While the whole history of Wolverton has been (as far as we know) relatively peaceful, there have been times when settlements have moved. Archaeologists have discovered a Bronze Age settlement at Wolverton Turn in recent times and there was a discovery of a bronze Age hoard at Stonebridge House Farm earlier in the last century. The settlement at Wolverton Turn appears to have been a farming community of sorts.
At the time of the Romano-British period, 55-400 AD, there were farming settlements at Bancroft and in the Manor Farm area. The Bancroft villa was very prosperous but it does not appear to have survived the collapse of the Roman administration, although the archaeologists did discover signs of continued farming activity in the 5th century.
Historians, now having the benefit of the work of 20th century archaeologists, are revising the long-held view that the country was overrun by marauding Germanic invaders in the 5th century. What now appears to have happened is that there was at first small settlements of immigrant farmers in the early parts of the 5th century but that this increased to a flood by the end of the century. The pattern was probably closer to that of European settlement in North America. In the 16th and 17th centuries there were small groups of pioneer settlers living alongside the native population on the eastern seaboard. By the 19th century immigration was in full spate and the native populations were overwhelmed.
We can probably envisage something like this happening in Wolverton. The native British were probably still farming in and around Bancroft and Manor Farm and when the Anglian people came, possibly early in the 6th century, they were able to move onto vacant land, in this case at Wolverton Turn.

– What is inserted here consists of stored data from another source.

Computed values

[r2SCAN+rVV10] initially bare β-Si3N4(10-10), after replacing 2 N by 3 O at 3.0 places per nm², 1.32 nm² cell (remark: a rebuilt layer, which a real surface needn't reach; from a provisional projection; this coverage is unstable against its neighbours, or a lower structure was missed): mean ICOHP of the intact Si–N back bonds before modification, for surface Si bonded to 1 O of the added atoms = -7.66 eV, mean ICOHP of the intact Si–N back bonds after modification, for surface Si bonded to 1 added O = -8.03 eV
[HSE06 on r2SCAN geometries] amorphous In-Ga oxide (In:Ga = 1:1), O atom (bonded to 3 In and 1 Ga at 1.91 to 2.25 Å), defect-free, quenched sample 1 (remark: such values missed their lab check; a learned potential made the glass): nuclear quadrupole coupling constant C_Q of ¹⁷O = 3.08 MHz
[harmonic transition-state theory on r2SCAN+rVV10//rev-vdW-DF2] reaction cyclo[C(CH2CH3)(Si)CHCHCHCH]* → (EtCp)* + Si* on Ni-terminated δ-Ni2Si(100) (axes b < a < c) (remark: the same calculation in rev-vdW-DF2 missed its lab check on barriers): log₁₀ of the forward rate constant kf (s⁻¹) at 200 °C = 4.8, log₁₀ of the forward rate constant kf (s⁻¹) at 300 °C = 6.4, log₁₀ of the forward rate constant kf (s⁻¹) at 400 °C = 7.4
[LAK on r2SCAN geometries] amorphous Ga-Zn oxide (Ga:Zn = 1:1), Ga atom (neighbours O at 1.83, 1.83, 1.90 and 1.90 Å; nearest metal Zn at 3.07 Å; 7.18 Å from the defect) at an O vacancy holding one H (charge 0; as H on metal; the missing O was bonded to 1 Ga and 3 Zn; nearest metals Zn at 2.0 Å, Zn at 2.0 Å, Ga at 2.0 Å, Zn at 2.1 Å and Zn at 3.6 Å) (remark: not checked against measurements; a learned potential made the glass; the isotropic part lacks core polarization; this form is never the stable one in HSE06): A_iso(⁶⁹Ga) = 88.0 MHz, smallest-magnitude principal value of the ⁶⁹Ga hyperfine tensor = 83.0 MHz, ⁶⁹Ga hyperfine principal value (intermediate in magnitude) = 84.0 MHz, ⁶⁹Ga HFC tensor principal value of greatest magnitude = 96.0 MHz
[r2SCAN with HSE06 band edges + a polaron self-interaction correction] B-Nb2O5 (C2/c), interstitial Si (remark: a lower state may be missing; the host's gap is unsure): (3+/4+) level relative to the valence band maximum = 3.17 eV, (3+/4+) level's depth below the conduction band minimum = 0.89 eV
[PBEsol] rock salt Al0.83Sc0.17N with compensating vacancies on 4.17% of the cation sites and compensating vacancies on 4.17% of the N sites, stress-free, one quasi-random Al38Sc8N46 cell: cell parameter a = 4.140 Å
[PBEsol] polar orthorhombic (Pca21) HfO2 with Mg on 3.12% of the cation sites and compensating vacancies on 1.56% of the O sites, (111) film at -2% biaxial strain, one quasi-random Hf31MgO63 cell, uniform polarization reversal through the tetragonal structure (remark: the same calculation in r2SCAN+rVV10 missed its lab check; real films switch at far lower fields): Ec,int from the path's maximum slope, forward direction = 13.9 MV/cm, homogeneous-switching coercive field from the path's steepest slope, backward = 10.9 MV/cm
[HSE06 on r2SCAN geometries] amorphous InGaZnO4 (cooled at 270 K/ps), O atom (bonded to 2 In, 1 Ga and 1 Zn; 3.39 Å from the defect) at interstitial H (charge -1; as a hydroxyl; nearest metals Zn at 2.4 Å, Ga at 2.4 Å, Ga at 2.5 Å, In at 2.7 Å and Zn at 2.7 Å) (remark: such values missed their lab check; a learned potential made the glass; the structure isn't a minimum in HSE06; it may ionize in a larger cell; metals trap two of the electrons, and in HSE06 such forms are almost never as stable as charge +1): nuclear quadrupole coupling constant C_Q of ¹⁷O = -2.77 MHz
[B2GP-PLYP-D3(BJ)//ωB97X-D3(BJ)] reaction IrO₂Br(g) + e⁻ → IrOBr(g) + O⁻(g) (remark: not checked against measurements): reaction threshold energy from thermochemistry at 0 K = 3.84 eV
[LAK on r2SCAN geometries] amorphous oxide of In and Ga in the atomic ratio 1:2, O atom (neighbours Ga at 1.86 Å (which has 5 O), In at 2.04 Å (5 O), In at 2.14 Å (6 O); H at 2.26 Å; 2.26 Å from the defect) at interstitial H (charge -1; as H on metal; nearest metals Ga at 1.5 Å, Ga at 2.1 Å, In at 2.8 Å, Ga at 2.8 Å and In at 2.9 Å) (remark: such values missed their lab check; a learned potential made the glass; usually not the lowest form at this charge): nuclear quadrupole coupling constant C_Q of ¹⁷O = 5.61 MHz, electric field gradient asymmetry parameter = 0.50
[r2SCAN] polar orthorhombic (Pca21) Hf0.5Zr0.5O2 with Mg on 3.12% of the cation sites and compensating vacancies on 1.56% of the O sites, (111) film at -3% biaxial strain, one quasi-random Zr16Hf15MgO63 cell, uniform polarization reversal with oxygen crossing the cation planes, through Pbcm (remark: not checked against measurements): barrier height for polarization switching = 133.1 meV per formula unit, energy of the switched state relative to the initial state, with the dopant sites unchanged = 2.1 meV per formula unit, spontaneous polarisation along c, taken as half the switched charge = 67.5 μC/cm2
[r2SCAN+rVV10] polar Pca2₁ ZrO₂ containing Er on 12.5% of cation sites together with compensating O-site vacancies on 3.12% of O sites, stress-free, one quasi-random Zr28Er4O62 cell, single domain, axis 1 the long one and 3 along the polarization as counted from fluorite (remark: not checked against measurements; a more distorted form of the stress-free polar phase is lower): d33 = -2.0 pm/V, d31 = 1.0 pm/V, d32 = -3.3 pm/V, d15 = 0.4 pm/V, d24 = 10.8 pm/V, d33,f (clamped film, along c) = -2.81 pm/V
[r2SCAN] O vacancy with 2 added H near the a-SiO₂/a-InGaZnO₄ interface (model 2), 1.3 Å into the amorphous InGaZnO4 from interface 2 (remark: one site in one model; a lower structure may be missing; the passivant doesn't stay bonded at the defect; an unsure charge correction; not checked against measurements): Eb (positive = bound) vs. 2 isolated interstitial H atoms 5.0 Å into a-InGaZnO₄, EF at the VBM of a-InGaZnO₄ = -0.08 eV, binding energy relative to 2 separated H interstitials 5.0 Å deep in amorphous InGaZnO₄ (positive for binding), with the Fermi level at the a-InGaZnO₄ midgap = -0.08 eV
[HISS] regular In–O bond near the interface between amorphous InGaZnO₄ and amorphous Al₂O₃ on top of it, 3.3 Å into the amorphous InGaZnO4 from interface 2, total charge 0, reaction: In-O + HF → In-F + H-O (remark: one path at one site in one model; not checked against measurements): EFS − E(site⁰) − E(HF, gas) = -0.71 eV
[HSE06 on r2SCAN geometries] amorphous In-Ga-Zn oxide (In:Ga:Zn = 2:1:1), O vacancy (charge +1; the missing O was bonded to 3 In and 1 Zn; nearest metals In at 2.0 Å, Zn at 2.1 Å, In at 2.3 Å, In at 2.3 Å and In at 3.7 Å) (remark: not checked against measurements; a learned potential made the glass; it may ionize in a larger cell; this form is never the stable one in HSE06): overall ESR hyperfine broadening from In, Ga and H nuclei (standard deviation σ) = 173.2 mT, rms width of the whole ESR spectrum from In, Ga and H hyperfine coupling with the dominant nucleus omitted = 87.6 mT, spin delocalization (participation ratio, fraction of the ~170-atom cell) = 0.099
[LC-ωPBE-D3(BJ)/SMD//B3LYP-D4] the aqueous cleavage of the Si-N bond of Si(NH2)(OH)2-N(SiH3)2 (a cluster model of silicon nitride) by water, 3 further explicit waters, in pure water, associative path (remark: this method missed its lab check; in ωB97M-V/SMD it lies below a neighboring minimum, so is no barrier from that side): G(TS2) − G(separated reactants) for H transfer at 25 °C = 52.5 kJ/mol, TS3 free energy vs. free reactants (H transfer with Si-N bond rupture, 25 °C) = 51.4 kJ/mol
[scalar-relativistic r2SCAN] Mg–Mn pair (neutral atoms, isolated), lowest electronic state found, spin-unrestricted: net number of unpaired electrons at 0.15 Å = 1, net number of unpaired electrons at 0.2 Å = 1, net number of unpaired electrons at 0.25 Å = 1, net number of unpaired electrons at 0.3 Å = 1, net number of unpaired electrons at 0.35 Å = 1, net number of unpaired electrons at 0.4 Å = 1
[transition-state theory on rev-vdW-DF2//r2SCAN+rVV10] clean molybdenum (110) surface, reaction Mo(PhEt)2 → C16H19Mo* + H* (by C-H scission; Mo(PhEt)2 = bis(ethylbenzene)molybdenum) at a full inhibitor layer of acetylacetone (enol) (bound by Hacac → C5H7O2* + ½ H2; 3.3 per nm²), 1.54 nm² cell, gas at 10 Pa (remark: not checked against measurements; assumes that the H is carried off; with estimated vibrations): log10(r_net / s⁻¹) per site at 150 °C, competing reactions neglected = -20.0, log10(r_net / s⁻¹) per site at 250 °C, competing reactions neglected = -16.6, log10(r_net / s⁻¹) per site at 350 °C, competing reactions neglected = -14.3
[r2SCAN on r2SCAN+rVV10 geometries] SiO₂(101) (α-cristobalite, single SiOH: 4.9 nm⁻²), Zr atom (in C6H20HfN3O3Zr; bonded to 2 O and 3 N) of the adsorbed product of the step Hf-O-H* + Zr(NMe2)4 → Hf-O-Zr(NMe2)3* + HNMe2 (earlier: HfCl4 binds at O-H and loses Cl as HCl, then H2O replaces the grafted group's Cl with OH, releasing HCl (three times)), coverage 0.61 per nm² (remark: the product may have lower forms): Q_Bader of Zr (ground state) = 2.42 e, QTAIM charge of Zr in the presence of the core hole, including the hole's charge = 2.37 e, Bader electron gain ΔN of the adsorbate in response to core ionization (overestimates the transferred charge) = 0.11
[PBE0-D3(BJ)] gas-phase reaction RuCp(dmpd) → RuCp + dmpd, dmpd: 2,4-dimethylpentadienyl (remark: not checked against measurements): ΔH_diss(298 K) of the bond = 496.5 kJ/mol, ΔrS(298 K, 1 bar) = 221 J/(mol K)
[HSE06 on r2SCAN geometries] amorphous Ga-Zn oxide (Ga:Zn = 1:2), Zn atom (bonded to 4 O; 3.14 Å from the defect) at an O vacancy (charge +2; the missing O was bonded to 1 Ga and 3 Zn; nearest metals Ga at 2.1 Å, Zn at 2.2 Å, Zn at 2.4 Å, Zn at 3.1 Å and Zn at 3.1 Å) (remark: such values missed their lab check; a learned potential made the glass; the sign means little, as η is near 1): ⁶⁷Zn quadrupolar coupling constant C_Q = -21.2 MHz
[r2SCAN ΔSCF on r2SCAN+rVV10 geometries] AlN(10-10) slab with each top Al terminated by a single NH₂ and each top N by a single H, Br atom (in AlBr2; bonded to Al; accepting 3 H bonds from N; one of 2 alike) of the adsorbed product of the step N-H* + AlBr3 → N-AlBr2* + HBr, coverage 1.08 per nm² (remark: not checked against measurements; the product may have lower forms): ΔEB(Br 3d5/2) relative to Al-bonded Br in AlBr₃ gas = -3.19 eV, initial-state term of ΔEB(Br 3d5/2) relative to Br attached to Al in AlBr₃ gas = -1.98 eV, core-hole screening part of the Br 3d5/2 CLS relative to Br bonded to Al in an isolated AlBr₃ molecule = -1.21 eV
[r2SCAN ΔSCF on HSE06 geometries] Si₄O₅N₂ on (001)-oriented Si, Si atom (bonded to 3 Si at 2.35 to 2.51 Å; 1.9 Å from the defect's centre; 5.8 Å into the Si from the interface) at a Si vacancy (charge 0; 5.1 Å into the Si from the interface) in a stack (remark: atoms' shifts narrowly missed their lab check; one small model of the interface; the frozen core made Si's shifts 12% too large in test molecules): Si 2p binding energy shift with respect to the same atom without the defect = 0.28 eV
[ωB97X-D3(BJ)] the gas-phase reaction Al(CH3CH(CH3)O)(CH3)2 + Si(OCH3)(OSiH3)3 → Al(CH3CH(CH3)O)(CH3O)(CH3) + Si(CH3)(OSiH3)3, second reactant: a molecular model of a methoxy group; surface modeled: silica: reacting Al-C bond length in reactant 1 = 1.95 Å, MBO(Al–C) for the reacting bond in the first reactant = 1.08, net charge on the Al atom in reactant 1 by Hirshfeld partitioning = 0.61 e, Si–O bond length (reacting bond, second reactant) = 1.62 Å, BO_Mayer(Si–O) of the reacting bond in reactant 2 = 1.24, Hirshfeld stockholder charge on the Si atom where the second reactant reacts = 0.6 e
[PBEsol (partly with r2SCAN force constants) + T-matrix and Boltzmann transport] zinc-blende indium(III) phosphide, gadolinium dopant on an indium site, neutral, 1e20 defects/cm³ (remark: the same calculation in r2SCAN missed its lab check): mode-averaged phonon-defect scattering rate at 0.5 THz with only the interatomic force constants (IFCs) perturbed = 0.20 ns⁻¹, mode-averaged phonon-defect scattering rate at 1 THz with only the interatomic force constants (IFCs) perturbed = 6.4 ns⁻¹, mode-averaged phonon-defect scattering rate at 1.5 THz with only the interatomic force constants (IFCs) perturbed = 81 ns⁻¹, mode-averaged phonon-defect scattering rate at 2 THz with only the interatomic force constants (IFCs) perturbed = 38 ns⁻¹, mode-averaged phonon-defect scattering rate at 3 THz with only the interatomic force constants (IFCs) perturbed = 1.5 ns⁻¹
[RPBE on r2SCAN+rVV10 geometries] a shorted capacitor of wurtzite AlN (0001) between C-ended TiC(111) electrodes, 8 cation planes thick, rock-salt TiC strained to fit the film, abrupt single-domain model (remark: not checked against measurements): out-of-plane electric field Ez inside the film (negative if antiparallel to P) = 14.2 MV/cm
[HSE06] β-carborundum, interstitial argon (remark: the carriers may be the host's own; a lower state may be missing; this method missed its lab check on levels): ZPL (h⁺ capture at q = +1) = 1.44 eV, reorganisation energy λ for hole capture by a centre of charge +1 = 0.29 eV, mean phonon energy ħω for hole capture at q = +1 = 90 meV, lower limit of the Huang-Rhys parameter for hole capture at q = +1 = 3.3, classical hole capture barrier (q = +1) = 1.11 eV, luminescence peak if a centre of charge +1 captures a hole radiatively = 1.14 eV
[RPBE//r2SCAN+rVV10] bare TiN(100) slab, full inhibitor layer of pivalic acid (bound by tBuCOOH → C5H9O2* + ½ H2), 1.78 nm² cell, 3.9 molecules per nm² (remark: r2SCAN+rVV10 missed its lab check on layers' densities and losses; its electronic state is in doubt): layer-averaged reaction energy per molecule = -0.51 eV, ΔE_rxn for re-adsorbing the most weakly bound molecule = 2.33 eV
[RPBE//rev-vdW-DF2] reaction Ru(dmbd)(CO)* → Ru(CO)* + dmbd* on Ru(10-11), dmbd: 2,3-dimethylbutadiene (remark: this method puts whole depositions too far uphill): reaction energy with each species adsorbed separately = -0.09 eV
[r2SCAN-D4//ωB97X-D3(BJ)] the gas-phase dissociative electron attachment e⁻ + NbO2(OH) → NbO2⁻ + OH (remark: not checked against measurements): reaction threshold energy from thermochemistry at 0 K = 3.18 eV
[r2SCAN] an O vacancy in amorphous Ga-Zn oxide (Ga:Zn = 2:1), 168-atom sample no. 3, Fermi level at the conduction band minimum, against ½O2 (remark: a learned potential made the glass; not checked against measurements): formation plus migration energy for long-range diffusion, from the lowest-energy site, charge state +2 = 4.60 eV
[r2SCAN+rVV10] wurtzite AlN doped with 8.33% In on the cation sites, (0001) film at -1% biaxial strain, one quasi-random Al44In4N48 cell: mean net Bader charge of Al = 2.50 e, mean net Bader charge of In = 1.55 e, mean net Bader charge of N = -2.42 e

Archaeological work was undertaken here in the 1970s and in the 1990s. During the second dig the archaeologists unearthed strong evidence of an Anglian settlement in the 6th century. These dates fit into the general framework of the English settlements; they came in small numbers after 420AD to settle on the east coast and in increasing numbers as the century progressed. After 590 the migration became quite large and newcomers moved further inland.
We know that the land had been cleared in the Bronze Age and it was always assumed that once farming stopped the land would be reclaimed by woodland, but again modern archaeology has challenged that assumption. Land once cleared largely remains so with some loss to trees at the edges. Grassland can take hold and remain for centuries. In the light of this we can assume that the newcomers found this land, neglected and unused certainly, but with some work could be made productive. Thus we can imagine a situation whereby the English newcomers, who in no way appeared to threaten the livelihood of the natives, were allowed in without any kind of struggle. That peaceable adaptation, not glamourous but plausible, did not prevail in succeeding centuries as powerful individuals and tribes struggled for supremacy.
The settlement at Wolverton Turn was Wolverton’s first medieval village. Some time in the 9th century it moved to more arable field in the west. This became the site of Wolverton’s second village until it was depopulated by enclosure in the 16th and 17th centuries.